Take this for example:
Code:
famous philosophers
Aquinas, 10
Aristotle, 1, 5, 60, 199
Socrates, 20, 60
You might search for the word "philosopher", then have to sift through 100 (irrelevant) "philosopher" hits. And within the text, "Aquinas", "Aristotle", or "Socrates" might not appear near the word "philosopher" at all.
Search (in ebooks) also doesn't typically match related words like: "philosophy" or "philosophies" or "philosophical".
A good Indexer would be able to pre-categorize + organize the information, throwing out a lot of the "irrelevant hits", while at the same time combining all those "related words" together.

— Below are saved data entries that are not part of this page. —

Relaxed surfaces of RbNbO3 (P2/c)

Miller indices refer to the conventional cell with roughly a = 8.8 Å, b = 5.1 Å, c = 16.6 Å, beta = 112.5°. A slab's termination, or an adsorbate's site, needn't be the most stable one. Unless it was free, the lattice is the bulk crystal's, which may come from another functional.

A (110) slab (24 Nb, 72 O and 24 Rb atoms), relaxed in r2SCAN with the first 53 atoms held:
120
Lattice="10.2651 0 0 4.5806 15.6656 0 0 0 29.7208" pbc="T T F"
Rb 12.536 9.381 12.261
O 12.965 12.171 12.282
O 8.817 1.619 12.525
O 10.316 6.416 12.482
Nb 8.796 7.347 12.481
O 6.537 8.23 12.582
O 14.47 14.811 12.615
O 7.6 5.752 12.69
Nb 5.668 5.941 12.824
O 5.202 4.215 12.862
O 3.795 6.83 13.105
O 7.108 14.116 13.107
Nb 12.858 13.69 13.22
O 1.215 1.102 13.415
Rb 2.584 3.507 13.447
Rb 9.724 11.237 13.929
O 11.092 13.642 13.962
Nb 9.714 1.055 14.156
O 5.2 0.629 14.269
O 8.512 7.914 14.272
O 7.106 10.529 14.514
Nb 6.64 8.803 14.552
O 4.708 8.993 14.686
O 5.771 6.515 14.794
O 12.683 15.6 14.761
Nb 3.511 7.397 14.896
O 12.257 8.329 14.894
O 13.756 13.125 14.852
O 9.608 2.573 15.095
Rb 10.037 5.363 15.115
Rb 6.657 3.123 15.254
O 2.871 5.52 15.324
Nb 10.717 15.152 15.266
O 4.899 15.467 15.587
Rb 6.839 13.067 15.721
Rb 2.93 0.757 15.987
O 9.451 14.022 16.121
O 6.898 8.304 16.384
Nb 13.898 14.338 16.443
Rb 13.377 10.701 16.454
Rb 9.998 8.46 16.593
O 10.426 11.25 16.614
O 7.778 5.495 16.814
Nb 6.258 6.426 16.812
O 6.278 0.698 16.856
O 3.998 7.309 16.914
O 11.932 13.89 16.947
O 5.061 4.831 17.022
O 2.664 3.294 17.194
Nb 3.129 5.02 17.156
O 11.522 5.909 17.436
O 4.569 13.195 17.439
Nb 10.32 12.769 17.552
Rb 6.199 1.54 7.782
O 5.283 13.481 7.764
O 1.634 0.634 8.333
Nb 5.239 14.738 8.971
O 4.023 2.093 9.171
Rb 12.85 11.823 9.34
O 10.373 10.006 9.385
O 13.64 14.753 9.403
Nb 2.361 1.77 9.78
O 7.011 9.682 9.804
O 7.788 1.626 9.938
O 1.718 3.403 10.235
Nb 8.968 9.823 10.475
O 6.124 14.045 10.518
O 0.396 0.79 10.637
Rb 2.598 6.102 10.559
O 8.202 7.655 10.628
O 4.461 9.03 10.576
Nb 6.085 8.294 10.702
Nb 8.728 0.431 10.903
O 5.526 6.402 10.897
Rb 9.246 4.008 10.973
O 8.662 11.455 11.192
O 2.962 0.752 11.353
Rb 9.389 13.998 11.43
Rb 5.598 1.793 11.715
O 12.043 14.927 11.738
Rb 5.928 11.656 11.925
O 9.705 9.122 12.12
Nb 6.143 15.272 12.146
O 8.948 0.134 17.821
Rb 9.886 2.925 17.935
O 8.524 12.619 18.336
Nb 7.15 0.128 18.503
O 5.961 7.053 18.62
Rb 7.472 9.899 18.644
O 4.651 9.664 18.827
Nb 4.166 7.955 18.882
O 12.517 8.091 18.869
O 10.268 14.524 18.924
O 11.31 12.074 19.148
O 3.35 5.369 19.164
Nb 11.113 6.655 19.198
O 9.723 7.796 19.263
O 7.629 15.548 19.313
O 6.99 1.628 19.456
Rb 4.274 2.373 19.489
O 10.128 5.002 19.686
Nb 8.197 13.914 19.806
Rb 4.284 12.124 20.042
O 12.53 14.682 20.212
Rb 5.011 15.616 20.22
O 6.717 13.202 20.514
Rb 7.656 6.16 20.634
Nb 11.307 13.32 20.623
O 4.164 7.467 20.796
O 10.583 2.609 20.971
Nb 3.654 5.573 21.012
O 11.814 6.445 20.986
Rb 11.789 9.489 21.232
O 5.227 4.799 21.312
O 9.523 13.677 21.265
Nb 10.865 4.355 21.378
O 12.138 12.271 21.799
O 2.539 4.312 21.934
Rb 7.837 2.536 21.956
O 9.568 4.72 22.541

A (110) slab (40 Nb, 120 O and 40 Rb atoms), relaxed in r2SCAN with the first 53 atoms held:
200
Lattice="10.2651 0 0 4.5806 15.6656 0 0 0 38.3844" pbc="T T F"
Rb 9.998 8.46 16.593
O 10.426 11.25 16.614
O 7.778 5.495 16.814
Nb 6.258 6.426 16.812
O 6.278 0.698 16.856
O 3.998 7.309 16.914
O 11.932 13.89 16.947
O 5.061 4.831 17.022
O 2.664 3.294 17.194
Nb 3.129 5.02 17.156
O 11.522 5.909 17.436
O 4.569 13.195 17.439
Nb 10.32 12.769 17.552
O 8.942 0.181 17.747
Rb 10.31 2.586 17.779
Rb 7.186 10.316 18.261
O 8.554 12.721 18.293
Nb 7.176 0.134 18.488
O 5.974 6.993 18.604
O 7.242 15.374 18.601
O 4.567 9.608 18.846
Nb 4.102 7.882 18.884
O 12.435 8.072 19.018
O 3.233 5.594 19.126
O 10.145 14.679 19.093
Nb 11.238 6.476 19.228
O 9.718 7.408 19.226
O 11.218 12.204 19.184
O 7.07 1.652 19.426
Rb 7.498 4.442 19.447
Rb 4.119 2.202 19.586
Nb 8.179 14.231 19.597
O 10.598 4.599 19.656
O 12.626 14.546 19.919
Rb 4.301 12.146 20.053
Rb 4.972 15.501 20.318
O 6.913 13.101 20.452
O 4.36 7.383 20.716
Rb 10.839 9.78 20.786
Nb 11.359 13.417 20.774
Rb 7.459 7.539 20.925
O 7.888 10.329 20.945
O 5.239 4.574 21.146
Nb 3.72 5.505 21.144
O 11.725 6.388 21.246
O 8.321 15.443 21.188
O 9.394 12.969 21.279
O 2.523 3.91 21.354
O 10.39 2.373 21.526
Nb 10.856 4.099 21.488
O 8.984 4.988 21.768
O 12.296 12.274 21.771
Nb 7.782 11.848 21.884
Rb 6.251 1.411 7.858
O 5.503 13.473 8.051
O 1.772 0.708 8.439
O 4.142 2.194 9.24
O 10.123 10.086 9.209
Rb 3.485 11.703 9.196
Nb 5.422 14.83 9.161
O 13.819 14.833 9.535
Nb 2.467 1.923 9.835
O 6.979 9.805 9.855
O 7.876 1.687 9.974
O 1.798 3.578 10.141
O 4.332 9.017 10.315
Rb 2.727 6.352 10.364
Nb 8.927 9.88 10.482
O 0.476 0.972 10.744
O 8.159 7.769 10.728
O 6.321 14.261 10.733
Nb 5.987 8.462 10.761
Rb 9.274 4.061 10.889
O 5.589 6.536 10.924
Nb 8.822 0.538 10.98
O 8.716 11.46 11.355
O 3.01 1.062 11.512
Rb 9.417 14.066 11.551
Rb 5.691 1.881 11.794
O 12.141 15.004 11.774
O 9.964 9.062 11.988
Rb 6.055 11.88 12.229
O 13.219 12.287 12.157
Rb 12.694 9.524 12.292
Nb 6.221 15.565 12.344
O 10.386 6.241 12.388
Nb 9.005 7.404 12.419
O 8.788 1.722 12.633
O 6.222 8.735 12.597
O 7.596 5.931 12.736
O 14.585 14.949 12.738
Nb 5.696 5.992 12.82
O 5.204 4.29 12.906
Rb 2.406 3.886 13.082
O 3.828 6.886 13.056
Nb 12.959 13.731 13.175
O 7.178 14.451 13.351
O 1.202 1.377 13.584
Rb 9.748 11.14 13.924
O 11.192 13.626 13.923
O 8.442 8.116 14.136
O 5.263 0.591 14.245
Nb 9.65 1.159 14.268
Nb 6.63 8.911 14.654
O 5.782 6.577 14.78
O 4.686 9.02 14.814
O 7.075 10.632 14.762
O 13.82 13.165 14.835
O 12.703 15.615 14.801
Nb 3.516 7.406 14.886
O 12.25 8.315 14.868
Rb 9.996 5.355 15.129
O 9.415 2.638 15.235
Rb 6.551 3.108 15.321
O 2.891 5.527 15.311
Nb 10.753 15.118 15.263
O 4.899 15.545 15.638
Rb 6.87 13.17 15.85
Rb 2.978 0.823 15.927
O 9.475 13.999 16.1
O 6.946 8.298 16.425
Nb 13.913 14.353 16.441
Rb 13.373 10.739 16.473
Rb 7.803 1.593 22.137
O 10.977 14.919 22.089
Rb 4.556 9.496 22.454
O 6 11.826 22.602
Nb 9.216 14.896 22.826
O 3.437 6.042 22.944
O 4.662 14.495 22.902
O 12.317 8.639 23.186
Nb 11.842 6.919 23.253
O 9.907 7.155 23.362
O 7.575 13.78 23.41
O 10.956 4.66 23.468
O 7.206 6.53 23.54
O 8.681 11.294 23.511
Nb 8.714 5.583 23.552
O 4.505 0.745 23.76
Rb 4.933 3.525 23.783
Rb 1.559 1.286 23.902
O 7.97 3.71 23.933
Nb 5.616 13.353 23.873
O 10.049 13.635 24.272
Rb 11.909 11.104 24.354
O 4.289 12.196 24.698
Rb 12.648 14.497 24.909
O 12.076 6.399 25.081
Rb 4.969 6.72 25.135
Rb 8.248 8.882 25.138
O 5.273 9.457 25.095
Nb 8.768 12.52 25.109
O 2.651 3.575 25.509
Nb 11.402 4.499 25.508
O 6.802 12.006 25.491
O 5.739 14.528 25.472
O 10.148 2.97 25.601
O 9.171 5.456 25.586
O 7.664 1.473 25.748
Nb 8.193 3.176 25.731
Nb 5.143 10.973 26.034
O 9.694 11.395 26.136
O 6.439 4.12 26.164
O 8.36 13.977 26.459
Rb 4.634 1.154 26.603
O 3.351 10.778 26.876
Nb 6.566 13.95 27.153
O 11.113 5.127 27.309
Rb 2.424 8.026 27.297
Nb 9.339 6.086 27.535
O 9.864 7.784 27.487
O 5.099 12.679 27.481
O 7.428 6.276 27.563
O 6.132 10.221 27.653
O 8.522 3.468 27.786
Nb 5.987 4.884 27.892
O 4.617 6.05 27.925
O 12.728 13.685 27.876
Rb 9.345 0.53 28.121
O 6.372 15.435 28.117
O 4.958 3.244 28.351
Nb 13.295 12.038 28.36
Rb 9.416 10.238 28.68
O 7.36 12.789 28.778
Rb 10.108 13.768 28.839
O 11.825 11.34 29.098
Nb 6.141 11.399 29.152
Rb 2.524 4.417 29.379
O 9.33 5.574 29.449
O 5.38 0.794 29.552
Nb 8.81 3.679 29.622
O 6.706 4.614 29.657
O 4.362 11.756 29.802
Nb 5.714 2.52 30
O 10.381 2.903 29.965
Rb 6.79 7.565 30.029
O 6.978 10.354 30.332
O 7.661 2.417 30.51
Rb 2.587 0.828 30.575
O 4.452 2.891 31.202

A (21-2) slab (32 Nb, 96 O and 32 Rb atoms), relaxed in r2SCAN with the first 68 atoms held:
160
Lattice="13.5476 0 0 1.5475 15.4254 0 0 0 29.0886" pbc="T T F"
O 5.217 8.648 12.31
O 4.631 14.556 12.33
Rb 13.003 3.61 12.416
Nb 9.19 5.873 12.387
O 3.136 11.89 12.355
Nb 6.681 14.897 12.379
Rb 9.086 1.453 12.589
Rb 5.911 3.642 12.692
Rb 2.846 5.82 12.7
Nb 12.353 7.217 12.663
Nb 2.839 13.621 12.692
O 8.621 4.229 12.801
O 7.895 9.315 12.802
O 14.477 13.742 12.796
O 4.465 1.298 12.959
O 11.046 5.724 12.953
O 10.321 10.81 12.954
Nb 2.555 1.418 13.063
Nb 6.589 7.822 13.092
Rb 2.548 9.22 13.055
Rb 13.03 11.398 13.063
Rb 9.856 13.586 13.166
Rb 5.938 11.43 13.339
Nb 12.261 0.142 13.376
O 0.763 0.484 13.426
O 2.258 3.149 13.401
O 13.725 6.391 13.445
Nb 9.751 9.166 13.368
O 5.719 6.15 13.845
O 7.17 14.159 13.926
O 8.697 7.037 14.006
O 11.55 8.305 13.999
O 12.261 14.716 14.078
O 11.968 1.796 14.472
O 3.127 13.629 14.617
O 2.834 0.71 15.011
O 3.545 7.12 15.09
O 6.398 8.388 15.082
O 7.925 1.266 15.163
O 9.376 9.275 15.244
O 1.37 9.034 15.643
Rb 9.157 3.996 15.749
Nb 5.344 6.259 15.721
O 12.837 12.276 15.688
O 14.333 14.942 15.663
Nb 2.834 15.283 15.712
Rb 5.239 1.839 15.922
Rb 2.065 4.028 16.025
Rb 12.547 6.205 16.033
Nb 8.506 7.603 15.997
Nb 12.54 14.007 16.026
O 4.774 4.615 16.135
O 4.049 9.701 16.135
O 10.63 14.128 16.13
O 0.618 1.684 16.292
O 7.2 6.11 16.286
O 6.474 11.196 16.287
Nb 12.256 1.804 16.396
Nb 2.743 8.208 16.425
Rb 12.249 9.606 16.389
Rb 9.184 11.783 16.397
Rb 6.009 13.972 16.5
Nb 8.414 0.528 16.71
O 11.959 3.535 16.734
Nb 5.905 9.552 16.701
Rb 2.092 11.815 16.673
O 10.464 0.869 16.759
O 9.878 6.777 16.779
O 10.45 13.768 7.501
O 3.591 7.771 7.982
O 11.3 6.392 8.342
O 1.239 5.493 8.43
Rb 10.268 11.258 8.449
O 2.046 0.545 8.528
O 13.887 7.78 8.605
O 10.603 0.326 8.687
O 8 14.889 8.725
Rb 9.91 3.43 8.818
O 7.434 11.94 8.762
Nb 10.525 14.936 8.844
O 8.92 8.151 8.935
Rb 2.866 3.317 9.044
Nb 12.985 5.743 9.035
Nb 2.37 7.115 9.08
Rb 12.998 1.316 9.188
O 4.985 13.482 9.206
O 8.056 1.383 9.33
O 12.61 4.007 9.337
Rb 5.967 6.079 9.289
Nb 6.859 13.484 9.402
Rb 3.088 11.167 9.474
O 11.611 8.92 9.613
Nb 10.345 7.469 9.71
O 13.857 10.79 9.694
O 5.645 2.798 9.787
Nb 6.312 1.143 9.922
Nb 13.56 9.055 10.026
Nb 4.095 15.187 10.016
O 3.354 5.942 10.1
Rb 6.977 9.597 10.066
Rb 13.419 13.569 10.065
O 4.543 0.142 10.282
O 1.97 8.535 10.377
O 10.632 13.931 10.377
O 9.614 5.749 10.505
O 2.613 14.208 10.684
O 12.716 6.469 10.755
O 2.201 1.388 11.156
O 7.103 13.274 11.3
O 6.676 0.549 11.739
O 7.378 6.732 11.745
O 10.21 7.956 11.746
O 11.797 0.857 11.82
O 13.238 8.856 11.918
O 1.857 6.57 17.171
O 4.885 7.469 17.343
O 7.717 8.694 17.343
O 3.299 14.568 17.269
O 8.419 14.877 17.35
O 7.992 2.151 17.788
O 12.894 14.037 17.933
O 2.379 8.956 18.334
O 12.482 1.217 18.404
O 5.481 9.676 18.583
O 4.463 1.494 18.712
O 13.125 6.89 18.712
O 10.552 15.283 18.807
Rb 1.676 1.857 19.024
Rb 8.118 5.828 19.022
O 11.741 9.483 18.989
Nb 11 0.239 19.073
Nb 1.536 6.371 19.063
Nb 8.783 14.283 19.166
O 9.45 12.627 19.302
O 1.239 4.635 19.394
Nb 4.75 7.956 19.379
O 3.484 6.506 19.475
Rb 12.007 4.259 19.615
Nb 8.236 1.942 19.686
Rb 9.129 9.346 19.799
O 2.486 11.419 19.752
O 7.039 14.043 19.759
O 10.11 1.943 19.882
Rb 2.097 14.11 19.901
Nb 12.725 8.31 20.008
Rb 12.229 12.108 20.044
Nb 2.11 9.683 20.053
Nb 4.57 0.489 20.245
O 6.175 7.274 20.154
O 7.661 3.486 20.327
Rb 5.185 11.996 20.271
O 7.095 0.537 20.363
O 4.493 15.099 20.402
O 1.208 7.645 20.483
Rb 4.828 4.167 20.64
O 13.049 14.88 20.561
O 3.795 9.034 20.747
O 13.856 9.932 20.659
O 11.504 7.654 21.107
O 4.645 1.657 21.587

A (21-4) slab (32 Nb, 96 O and 32 Rb atoms), relaxed in r2SCAN with the first 54 atoms held:
160
Lattice="13.5476 0 0 -6.1454 17.5155 0 0 0 27.5381" pbc="T T F"
O 10.319 3.848 11.809
Rb 4.556 12.836 11.819
Nb 8.41 3.999 11.859
Nb 10.988 1.938 11.968
O 8.939 1.604 12.052
Nb -1.788 12.905 12.128
Nb 0.813 10.835 12.218
Nb 8.597 11.557 12.384
Nb -2.349 9.487 12.475
Nb 4.568 2.938 12.635
O 6.617 3.272 12.55
Nb 7.146 0.878 12.743
O 5.236 1.029 12.794
Rb 4.854 9.556 12.784
O 4.275 4.884 13.019
O 0.01 12.349 13.039
O -0.493 9.564 13.055
O 1.298 16.664 13.09
Rb 0.615 1.026 13.195
O 2.185 10.368 13.256
Rb 1.464 7.405 13.363
O 10.629 8.124 13.483
O -2.842 11.179 13.528
O 3.021 2.417 13.608
Rb 7.919 7.539 13.606
O 11.477 1.845 13.679
O 7.727 10.298 13.717
O -2.164 13.72 13.821
O 8.689 4.085 13.93
O 0.232 4.657 13.859
Rb -2.356 16.478 13.933
O 8.406 12.838 14.01
O -5.065 15.894 14.055
Rb 4.1 16.613 14.176
Rb 11.094 5.476 14.343
O 3.378 13.649 14.282
O 4.266 7.354 14.448
O 7.434 1.618 14.52
O 5.554 11.668 14.499
O 6.057 14.453 14.484
O 6.473 5.473 14.745
Nb 4.564 5.625 14.795
Rb 0.709 14.461 14.754
Nb 7.142 3.564 14.903
O 5.092 3.23 14.988
Nb 7.913 14.531 15.063
Nb -3.033 12.46 15.154
Nb 4.751 13.183 15.32
Nb 7.352 11.112 15.41
O 2.771 4.898 15.486
Nb 0.721 4.564 15.57
Nb 3.299 2.503 15.679
O 1.39 2.654 15.729
Rb 1.008 11.182 15.72
O 5.365 9.928 7.527
Rb 4.903 13.165 7.794
O 7.687 1.488 8.01
O 12.136 3.322 8.114
O 2.29 12.878 8.129
O 2.291 9.729 8.226
Rb 4.964 2.052 8.288
O -2.832 17.367 8.405
O -2.817 10.254 8.529
O -0.292 8.441 8.57
O 5.78 17.451 8.577
O 0.614 1.382 8.732
Rb -2.834 13.729 8.678
O -5.066 15.516 8.736
O -0.042 11.236 8.761
Nb 4.408 9.414 8.944
Rb 7.742 10.752 8.877
Nb 12.36 1.878 9.067
Nb 1.899 11.427 9.057
Nb -4.507 17.213 9.09
O 3.322 7.674 9.19
Nb 1.43 8.073 9.442
Nb -1.305 9.93 9.388
Nb 8.34 1.429 9.626
O 2.831 16.948 9.603
Rb -1.573 5.685 9.711
O 3.88 11.074 9.743
O 10.403 1.637 9.781
Nb 4.649 16.762 9.916
Rb 8.888 7.817 9.975
O 4.9 14.979 10.036
O 8.084 3.328 10.097
O 5.728 8.816 10.095
O 1.028 6.505 10.238
Rb 5.177 5.954 10.52
Rb 1.485 14.781 10.552
O 6.875 0.832 10.693
Rb -1.52 16.905 10.666
O -1.993 8.611 10.777
O 1.156 9.353 10.774
O 4.097 3.022 10.915
O 1.625 12.032 10.882
O -4.283 17.218 10.902
O 12.614 2.406 10.958
O -1.369 11.145 11.101
O -1.222 14.214 11.055
Rb 1.453 3.937 11.295
O 7.216 11.976 11.337
Rb 7.674 14.924 11.396
O 8.072 5.737 11.541
O -3.648 12.831 11.538
O 9.366 10.019 11.573
O 5.148 17.444 11.645
O 0.416 6.574 15.893
O 3.638 0.765 15.997
O 9.212 11.186 16
O -3.802 13.999 15.965
Rb -2.111 9.094 16.143
Rb 10.256 2.565 16.243
O -1.652 12.042 16.202
O 6.933 12.872 16.437
O 6.786 9.804 16.483
O 7.613 3.48 16.623
O -0.904 4.096 16.581
O 9.847 6.799 16.636
O 3.939 11.986 16.656
O 4.834 5.67 16.845
O 4.407 14.665 16.764
O 7.557 15.407 16.761
Rb 7.084 7.113 16.872
Rb 6.533 0.548 17.018
Rb 4.079 9.237 16.987
O 4.536 17.512 17.3
O 3.625 3.174 17.441
O -0.165 15.202 17.443
O 0.664 9.039 17.502
Nb 0.915 7.255 17.622
Rb -3.324 16.2 17.563
Rb -0.265 0.817 17.827
O 1.306 4.865 17.757
O 1.684 12.944 17.795
Nb 3.369 5.073 17.912
O 2.733 7.07 17.935
Nb 4.133 15.945 18.096
Nb 6.869 14.088 18.151
O 2.242 16.344 18.348
Nb 10.071 6.805 18.448
Nb -0.65 4.624 18.471
Nb 3.665 12.591 18.481
Nb 1.156 14.603 18.595
Rb -2.179 13.266 18.661
O 11.096 5.12 18.806
O -2.918 8.501 18.802
O 5.606 12.781 18.777
Rb 8.398 10.288 18.86
O -0.216 6.567 18.961
O 8.38 13.763 19.009
O 5.856 15.577 18.968
O 8.395 6.65 19.133
Rb 6.746 4.45 19.25
O 3.273 14.289 19.312
O -0.426 3.18 19.424
O 3.274 11.14 19.409
O 4.022 5.014 19.528
Rb 0.661 10.853 19.744
O 0.199 14.09 20.011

And as Hitch said, you could use the index to get a very broad overview of WHAT information is covered in a given book. Even the size of the entries can tell you how "important" an author thinks a topic is. For example, the author may consider Aristotle to be more important than Aquinas (4 vs. 1).
Note: Me + Hitch (and others) discussed the pros/cons of Indexes/Search at extreme length in the
2016 "Sick of Amazon Kindle books without Page Numbers" thread.
Quote:
Originally Posted by DiapDealer
Quite debatable whether electronic search engine = print concordance. I would argue that the ability to search the entire text of a work has no print-based counterpart. But the ability to search a book's text certainly replaces the necessity for either a concordance or an index, in my opinion (and in my experience, since I've never once looked at, clicked on, or otherwise engaged with an electronic index or concordance). That's why searching is such a game changer in the P2E medium shift.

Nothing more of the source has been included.